Last, and most importantly, Chamberlin goes on to discuss changing the underlying title of the land to aboriginal title. Really, it would be changing it back. I found this so interesting because I had not thought about the underlying title of the land before. Chamberlin so clearly points out how this is a simple problem solver and yet not so simple. A contradiction. These three intriguing parts of the conclusion so effortlessly blend into one another to conclude at Chamberlin’s answer to this question he has poised. “If this is your land, where are your stories? On common ground” (Chamberlin, 240). This suggests a mutual understanding of the borders that we are faced with, an acceptance to believe in truth and the imaginary at the same time, and a shift to who properly should own the underlying title of the land.
Works Cited
Chamberlin, J. Edward. If This Is Your Land, Where Are Your Stories?: Reimagining Home and Sacred Space. Cleveland, OH: Pilgrim, 2004. Print
“Performance Studies 101 – Part 2.” NYTW’s The Brief. N.p., Aug. 2015. Web. 20 May 2016.
“Six Characters in Search of an Author.” Theatre History. N.p., n.d. Web. 19 May 2016.
Hi Stephanie,
I really liked your points of interest. (I myself wasn’t able to break down the last chapter into just three points) I thought that the comparison to Pirandello’s play was intriguing. It was a great example not only because it broke down the physical boundaries constructing a play, but it challenged the mentality behind it as well. I think that the key difference between what Chamberlin is trying to do with his common ground and the play’s work space is that the play space is fictional. So I guess my question to you is, do you think it is possible to find that common ground in real life and accept all stories as true? And if so, is it possible to do it without condescension or patronizing the stories one considers to be other?
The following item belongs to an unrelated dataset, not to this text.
DFT results

We ran BLYP on CaZnGa$_{2}$Al in I$\bar{4}$m2, #119 (-1.5% biaxial strain in the (001) plane) and found that its mean atomic volume is 20.3 A^3/atom. We ran r²SCAN on half-Heusler TiPtGe in F$\bar{4}$3m, #216 (+1% uniaxial strain along [111]) and found that its mean atomic volume is 17.6 A^3/atom. When Cs$_{5}$K$_{3}$S$_{2}$Se$_{2}$ in Cm, #8 is calculated with GGA-PBEsol, the mean atomic volume is 41.6 A^3/atom. When Fe3CoNi2Ge2 in Fmmm is calculated with PET-OMat-S (machine-learned potential), the mean atomic volume is 11.8 A^3/atom. We ran PET-OMat-S (machine-learned potential) on Cd$_{3}$HgZn$_{2}$Se$_{6}$ in Cm, #8 and found that its mean atomic volume is 27.8 A^3/atom. We ran HSE06+D3(BJ) on MoSnS$_{2}$Se$_{2}$ in P$\bar{6}$m2, #187 and found that its mean atomic volume is 20.0 A^3/atom. When Ta5Ru in Cmmm is calculated with SG4, the mean atomic volume is 16.9 A^3/atom. When Hf$_{2}$TaIr in P4/mmm, #123 is calculated with GGA-PBEsol, the mean atomic volume is 18.1 A^3/atom. When BaMgAu$_{2}$ in R$\bar{3}$m, #166 is calculated with r²SCAN, the mean atomic volume is 27.0 A^3/atom. When Sb2SiO5 in Cmc21 is calculated with r²SCAN (remark: doubtful: it relaxed to a cell whose proportions differ from the given one's by over 8%), the mean atomic volume is 13.6 A^3/atom. We ran r2SCAN+D3(BJ) on In$_{3}$Te$_{4}$ in R$\bar{3}$m, #166 (-1.5% uniaxial strain along [1-100]) and found that its mean atomic volume is 30.9 A^3/atom. We ran rVV10 on Sn$_{2}$PtS$_{3}$Te$_{3}$ in P3m1, #156 and found that its mean atomic volume is 26.1 A^3/atom. We ran r²SCAN on CaSn2Se3 in Immm and found that its mean atomic volume is 27.2 A^3/atom. When Li$_{3}$SbTe$_{4}$ in I$\bar{4}$2m, #121 is calculated with PET-MAD-S 1.6 (machine-learned potential), the mean atomic volume is 32.0 A^3/atom. When ZnIn3AsTe4 in P1 is calculated with PET-OMAD-S (machine-learned potential), the mean atomic volume is 31.6 A^3/atom. When ZnAlBS4 in I-4 is calculated with OFR2, the mean atomic volume is 18.4 A^3/atom. When D019 Ni$_{3}$In is calculated with N12, the mean atomic volume is 12.6 A^3/atom. When Mg$_{2}$HgZn$_{2}$O$_{5}$ in R3m, #160 is calculated with CHGNet 0.3.0+D3(BJ) (machine-learned potential), the mean atomic volume is 13.2 A^3/atom. When BaY$_{2}$Se$_{3}$ in P$\bar{3}$m1, #164 is calculated with HSE, the mean atomic volume is 27.0 A^3/atom. We ran HSE on MnScAlS$_{2}$Se$_{2}$ in P1, #1 and found that its mean atomic volume is 26.2 A^3/atom. When SrNiZnGe$_{2}$ in I4mm, #107 is calculated with HSE, the mean atomic volume is 19.2 A^3/atom. We ran SOGGA on Hg$_{3}$ZnSe$_{2}$Te$_{2}$ in Pmm2, #25 and found that its mean atomic volume is 29.6 A^3/atom. When stannite copper zinc germanium sulfide is calculated with r2SCAN+rVV10, the mean atomic volume is 18.3 A^3/atom. When BaIrNiCu in R3m, #160 is calculated with BLYP, the mean atomic volume is 22.7 A^3/atom. We ran GGA-PBEsol on InAl3N2As2 in Cm and found that its mean atomic volume is 17.2 A^3/atom. When RbY$_{2}$TlSe$_{4}$ in P$\bar{6}$m2, #187 is calculated with r²SCAN, the mean atomic volume is 29.9 A^3/atom. When TlGeSbCl6 in P312 is calculated with vdW-DF2 (remark: doubtful: it relaxed to a cell whose proportions differ from the given one's by over 8%), the mean atomic volume is 32.2 A^3/atom. When GeClBr in C2/m, #12 (at 4 GPa) is calculated with DFT-LDA, the mean atomic volume is 22.8 A^3/atom. We ran PBEsol+D3 on KGeP in P6$_{3}$mc, #186 and found that its mean atomic volume is 24.1 A^3/atom. We ran GGA-PBEsol on HgZn3Se4 in Amm2 and found that its mean atomic volume is 23.9 A^3/atom. When Rh2In3 in P-3m1 (-2.4% uniaxial strain along [0001]) is calculated with PET-OMat-S (machine-learned potential), the mean atomic volume is 19.5 A^3/atom. We ran r²SCAN on Sn$_{2}$HfGeAs$_{4}$ in Cm, #8 and found that its mean atomic volume is 29.2 A^3/atom.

Sorry if that’s a crummy question 🙁
Cheers!
Thank you Dilinie, that is a lovely question.
The play space is fictional and so are some stories. Chamberlin talks about bringing fiction stories and true stories together. This can be seen in some plays that are based off of true stories and, in my opinion, these plays are rarely patronizing of the original, true story. This makes it seem that it can be possible to have these stories on common ground in other spaces.
~Stef~
Hi Stephanie,
Chamberlin provides insightful arguments as it pertains to the idea of ‘borders’ throughout the text. To add on to what you have written about borders in theatre, I also found the concept of borders interesting in story telling. Chamberlin argues that borders can be hard to find in storytelling, often people do not know where the borders are and that can be problematic due to the potential to misinterpret signals in story telling in efforts to come to a mutual understanding.
I wonder how the concept of borders could be identified in the notion of orality and written story telling?
Awesome work on your blog.
Deepak.
Thank you Deepak,
I agree with this argument that borders can be difficult to identify in storytelling. This is something that can cause some stories to seem less approachable or too “other” and being able to identify and acknowledge the borders, as Chamberlin says, can cause an audience to respond to a story in a different way.
I find this question quite difficult and I don’t know that I have an answer to it. Ideas like this are great to have discussions about and opening discourse might possibly be an answer. The more people are aware of borders and talk about it, it is possibly borders will become for them easier to identify.